(To do):
The lines from the top of the data down to the line with "orthorhombic BaBrSe (No." should be repeated exactly, both ends included.

Collected data entries:
Calculated properties

cubic AlCr (No. 227) / r²SCAN / calculated electronic band gap: 0.6 eV
monoclinic In4S4SeTe (No. 8) / PET-MAD-S 1.6+D3(BJ) (machine-learned potential) (remark: without LO-TO splitting) / highest optical phonon frequency at Γ: 312 cm⁻¹
tetragonal Ag2Cs3I (No. 123) / vdW-DF2 / average volume per atom: 50 Å³/atom
cubic AlPd4U (No. 216) / MACE-MPA-0 (machine-learned potential) / average volume per atom: 18 Å³/atom
orthorhombic BaBrSe (No. 71) / r2SCANh / calculated E_g^dir: 2.813 eV
orthorhombic CaCoY (No. 63), AFM stacking of FM (001) layers / r²SCAN / DOS within ~0.4 eV of E_F: 0.846 states/eV per atom / highest spin moment of any atom: 1.341 μ_B / E − E(FM start): 152.7 meV per Co atom
PtSbS (P213) / LAK / average volume per atom: 22 Å³/atom
Pd5Cu3 (P4/mmm), on the lattice of Au5Cu3 / MACE-MPA-0 (machine-learned potential) / B_0: 79 GPa
monoclinic CdLi4N2 (No. 12), (0001) biaxial strain, ε = -1.2% / GGA-PBEsol (remark: doubtful) / k (589 nm): 0.719
trigonal SeTeV (No. 164) / r2SCAN+D3(BJ) / formation enthalpy: -0.6 eV/atom
orthorhombic AgCu3Ga4Pt8 (No. 71), at p = 5 GPa / GGA-PBEsol / DOS within ~0.4 eV of E_F: 0.257 states/eV per atom
hexagonal AuIn4La12Pd (No. 189), (0001) biaxial strain, ε = -1.5% / GGA-PBEsol / average volume per atom: 30 Å³/atom
rhombohedral CdPbSTe (No. 160), at p = 0.5 GPa / optPBE-vdW (remark: doubtful: the gap is so narrow that the bands may be crossed or inverted) / calculated electronic band gap: 0.1 eV
cubic calcium pyrotantalate (No. 227) / MACE-MPA-0 (machine-learned potential) / formation enthalpy: -3.2 eV/atom
tetragonal Cu2NiSn (No. 123), uniaxially strained by -4.5% along [110] / r²SCAN / length of lattice vector a: 3.629 Å / cell parameter along the c axis: 4.012 Å / mass density: 9.583 g/cm^3 / average nearest-neighbor distance: 2.500 Å / shortest Ni–neighbor distance in the first coordination shell: 2.500 Å / maximum first-shell bond length around nickel: 2.705 Å
hexagonal SSb3Sc5 (No. 193) / GGA-PBEsol / DOS within ~0.4 eV of E_F: 0.702 states/eV per atom
Cs2NbCl4I2 (I4/mmm) / DFT-LDA / DOS within ~0.2 eV of E_F: 0.994 states/eV per atom
tetragonal yttrium orthotantalate (No. 88), at p = 20 GPa / GGA-PBEsol / average volume per atom: 11 Å³/atom [experiment: YTaO4 (P2/c) at ambient pressure: volume = 12.21 Å³/atom (diffraction)]
VNbMoMn (P42/mmc) / GGA-PBEsol / average volume per atom: 14 Å³/atom
tetragonal AlN7Sc6 (No. 139) / PET-OMat-S (machine-learned potential) / formation enthalpy: -1.8 eV/atom
ZnMn2TiO6 (R3), +1.5% biaxial strain in the (0001) plane / GGA-PBEsol / average volume per atom: 10 Å³/atom
monoclinic SbSiTe3 (No. 8), Cm ordering, 63% unlike pairs / OFR2 / DOS within ~0.4 eV of E_F: 0.375 states/eV per atom
tetragonal Cd2HgS3 (No. 139) / r²SCAN / average volume per atom: 21 Å³/atom
hexagonal chromium titanium aluminium carbide (No. 194), uniaxially strained by +1% along [0001] / MACE-MPA-0 (machine-learned potential) / average volume per atom: 11 Å³/atom
monoclinic Br6Hg3Se2Sn (No. 12) / PET-MAD-S 1.6 (machine-learned potential) / shear modulus (VRH average): 9.34 GPa / modulus of elasticity (Hill average): 24.58 GPa / max. Γ phonon freq. (computed cell): 219.6 cm⁻¹ / Poisson's ratio ν_H in the Hill approximation: 0.316 / longitudinal acoustic velocity (polycrystalline average): 2.456 km/s / transverse sound velocity v_t of the polycrystalline aggregate: 1.274 km/s
orthorhombic N10Ta3V3 (No. 38) / GGA-PBEsol / calculated E_g^dir: 0.483 eV
Mn2Co3GaS8 (R-3m) / DFT-LDA (remark: not the ground state) / DOS within ~0.4 eV of E_F: 0.465 states/eV per atom / spin polarization P close to the Fermi level: -4.75 % / highest spin moment of any atom: 4.076 μ_B
monoclinic Cu2Se3Si (No. 9), (100) biaxial strain, ε_∥ = +4.5%, ε_⊥ = 0 / r²SCAN / average nearest-neighbor distance: 2.370 Å / shortest Se–neighbor distance in the first coordination shell: 2.282 Å / maximum first-shell bond length around selenium: 2.567 Å
cubic Ca2O6SbY (No. 225) / DD-RSH-CAM / calculated E_g^dir: 6.287 eV / median photon energy hν for optical transitions: 11.77 eV
tetragonal germanium(IV) iodide (No. 121), at p = 6 GPa / HSE06+D3 / calculated electronic band gap: 1.3 eV
tetragonal Ga2MgTe4 (No. 97), at p = 4 GPa / HSE (remark: doubtful) / calculated electronic band gap: 0.2 eV
orthorhombic selenium(IV) oxide (No. 26) / r2SCAN+D4 / E_onset (α = 10 μm⁻¹): 4.600 eV / reflectivity R(λ = 589 nm): 12.26 % / refractive index at a wavelength of 589 nm: 2.078 / k (589 nm): 0.000 / refractive index at a wavelength of 193 nm: 2.179 / k (193 nm): 1.235 [experiment: SeO2 (P42/mbc): refractive index = 1.76 (at 589 nm)]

ScNbOs2(110) slab in Fm-3m, no. 225
functional: r2SCAN meta-GGA
work function Φ: 4.37 eV

HfSi in Fm-3m, no. 225
functional: GGA-PBE
calculated energy gap: 0.00 eV

4H-BaMnO3 in P6_3/mmc, no. 194
functional: r2SCAN+U
atomic volume: 12.7 Å^3/atom
measured: BaMnO3 (R-3m): volume 12.93 Å³/atom (diffraction)

FeAsSe in Pmn2_1, no. 31
functional: r2SCAN meta-GGA
atomic volume: 16.2 Å^3/atom

CsSnBr3 in Pna2_1, no. 33
functional: r2SCAN+rVV10
energy required to release solid Br: 1.33 eV per atom
relative mass loss Δm/m_0 for the first Br removal step: 24.4 %

Hf2V3Cr in R-3m
functional: GGA-PBE
atomic volume: 16.0 Å^3/atom

half-Heusler LiMgSb
functional: r2SCAN meta-GGA
atomic volume: 24.3 Å^3/atom

Rh2UO6 in P4_2/mnm, no. 136
functional: r2SCAN meta-GGA
theoretical density: 8.43 g/cc
formation energy with respect to competing phases: -43 meV per atom
atomization energy per atom: 5.70 eV per atom

Sr3CaSiI4 in C2/m
functional: HSE06 under pressure (with r2SCAN+rVV10's cells and pressures)
HSE06 minimum direct gap deformation potential dE_g^dir/d ln V: 3.59 eV

CoCu3In2 in P6_3/mmc, no. 194
functional: r2SCAN meta-GGA
calculated energy gap: 0.00 eV

TmAlCO in P6_3mc, no. 186
functional: r2SCAN meta-GGA
theoretical density: 7.23 g/cc
formation energy with respect to competing phases: 14 meV per atom

CoPt3Sn2Se12 in P2
functional: r2SCAN+rVV10
net magnetization: 0.00 μB per atom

Calculated properties

| crystal | theory | remark | magnetization M [μ_B/atom] |
|---|---|---|---|
| haydeeite (Cu₃MgO₆H₆Cl₂) | r2SCANh | - | 0.17 |
| full-Heusler MnRu₂Ge | BEEF-vdW | in its own antiferromagnetic order | 0.00 |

With vdW-DF-cx, we obtain for SSb4Te2 (#166) a volume of 29.4 Å³/atom.

Calculations on B4GdRh4 (#137) with DFT-r2SCAN yield a volume of 11.7 Å³/atom.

Simulation summary

| formula | space group | case | functional | remark | result | measured |
|---|---|---|---|---|---|---|
| BaLi2SiO4 | P63cm | - | DFT-r2SCAN | - | magnetic moment per atom 0.00 μB/atom | - |
| InSe | C2/m | - | G0W0 with spin-orbit coupling | - | computed electronic band gap 2.30 eV | InSe (phase not stated): band gap = 1.27 eV (single crystal, n-type, long-wavelength photoresponse cut-off, photocurrent spectrum cut-off) |
| MoTaLaNaO6 | P21 | - | DFT-r2SCAN | - | D_calc 7.02 g cm⁻³; energy relative to competing phases 43 meV/atom; E_coh 6.42 eV atom⁻¹ | - |
| AlGaNi3 | C2/m | - | DFT-r2SCAN | - | modulus of rigidity 66 GPa; E 177 GPa | - |
| PmTaBr8 | P-1 | - | r²SCAN+rVV10 | - | E_f -1.47 eV atom⁻¹ | - |
| Os2Fe2LaSr2KO12 | P4/mmm | - | r²SCAN+U | - | cell volume per atom 12.1 Å³ per atom | - |
| Co3H | P63/mmc | (0001) surface | DFT-r2SCAN | - | γ_surf 1.37 J/m^2 | - |
| Mn4ThC4 | I4/m | - | DFT-r2SCAN | - | modulus of rigidity 104 GPa; E 259 GPa | - |
| Sn5Fe3La2 | C2/m | - | DFT-r2SCAN | - | cell volume per atom 22.8 Å³ per atom | - |
| NbLi3O4 | I-43m | - | DFT-r2SCAN | - | D_calc 3.99 g cm⁻³; energy relative to competing phases -35 meV/atom; E_coh 5.44 eV atom⁻¹ | - |
| ScTi4Mn2 | R-3m | (11-26) surface | DFT-r2SCAN | perhaps lowered by a distortion | γ_surf 1.81 J/m^2 | - |
| Al5In3As8 | Pm | - | HSE06, with r²SCAN's spin-orbit correction | - | computed absorber band gap in the cell 1.72 eV | - |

1. elemental silicon (Si), substitutional platinum atom, charge +1, spin 1/2, about C3v symmetry, nucleus: Si with 4 Si at 2.35 to 2.37 Å, 7.79 Å from the atom with the most spin, mean of 3 alike: HSE06 (remark: the isotropic part lacks core polarization) A_iso(²⁹Si) -9.27 MHz, ²⁹Si anisotropic HFCC A_aniso (A∥ = A_iso + 2A_aniso) -2.06 MHz
2. 4H-carborundum, fluorine substitutional on carbon, 4H polytype, charge +2, spin 1/2, on the quasi-cubic site of C, about Cs symmetry, nucleus: Si with 4 C at 1.87 to 1.91 Å, 2.88 Å from the atom with the most spin, mean of 2 alike: PBEsol on HSE06 geometries (remark: this charge is never the stable one; rough, as it's sensitive to the k-mesh; the isotropic part lacks core polarization) A_iso(²⁹Si) -30.0 MHz, ²⁹Si anisotropic HFCC A_aniso (A∥ = A_iso + 2A_aniso) -1.07 MHz
3. beta-trisilicon tetranitride, aluminum-carbon pair (Al_Si–C_N), charge +1, spin 1/2, on the N site with 3 Si at a mean 1.73 Å, about C1 symmetry, nucleus: Si with 3 N at 1.71 to 1.73 Å and 1 C at 1.93 Å, 1.93 Å from the atom with the most spin, the higher in isotropic coupling's size of 2 such: PBEsol on HSE06 geometries (remark: the isotropic part lacks core polarization) A_iso(²⁹Si) 16.2 MHz, ²⁹Si anisotropic HFCC A_aniso (A∥ = A_iso + 2A_aniso) -1.55 MHz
Calculated properties

formula & functional & density of states within about 0.4 eV of the Fermi energy [states/eV per atom] \\
\hline
epsilon-Sn$_{2}$Au & LDA & 0.351 \\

NbMoRu (space group P4/nmm) was studied in DFT-r2SCAN, where its average partial charge on niobium by Bader partitioning equals 1.01 e, its average partial charge on molybdenum by Bader partitioning equals -0.21 e and its average partial charge on ruthenium by Bader partitioning equals -0.80 e. Within r²SCAN+rVV10, NaScSn2F8 (space group P-1) is found to have a conduction-band density-of-states effective mass of 0.90 m0, an electron effective density of states (Nc) at room temperature of 2.1e+19 cm⁻³, an E$_{CB2}$ − E$_{CB1}$ of 0.60 eV, an effective mass (holes) of 3.1 m0, a m*$_{DOS}$,h of 4.6 m0 and a valence band effective density of states N$_{v}$ at room temperature of 2.5e+20 cm⁻³. Within DFT-r2SCAN, Au14InAl (space group Amm2) is found to have a plasma energy of 6.39 eV, a √⟨v_F²⟩ of 9.80 ×10⁵ m/s, a figure of merit ρ$_{0λ}$ of 12.5 ×10⁻¹⁶ Ω m², a ħω_p,min of 6.13 eV, a plasma frequency along the direction where it is highest of 6.77 eV and a ρ$_{0λ}$ along the best axis of 11.3 ×10⁻¹⁶ Ω m². WO2I2 (space group P4/mmm) was studied in r²SCAN+rVV10, where its imaginary part of the dielectric constant due to interband transitions at 3 eV equals 1.9 and its imaginary part of the dielectric constant due to interband transitions at 5 eV equals 5.2.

(The completed task):
Calculated properties

cubic AlCr (No. 227) / r²SCAN / calculated electronic band gap: 0.6 eV
monoclinic In4S4SeTe (No. 8) / PET-MAD-S 1.6+D3(BJ) (machine-learned potential) (remark: without LO-TO splitting) / highest optical phonon frequency at Γ: 312 cm⁻¹
tetragonal Ag2Cs3I (No. 123) / vdW-DF2 / average volume per atom: 50 Å³/atom
cubic AlPd4U (No. 216) / MACE-MPA-0 (machine-learned potential) / average volume per atom: 18 Å³/atom
orthorhombic BaBrSe (No. 71) / r2SCANh / calculated E_g^dir: 2.813 eV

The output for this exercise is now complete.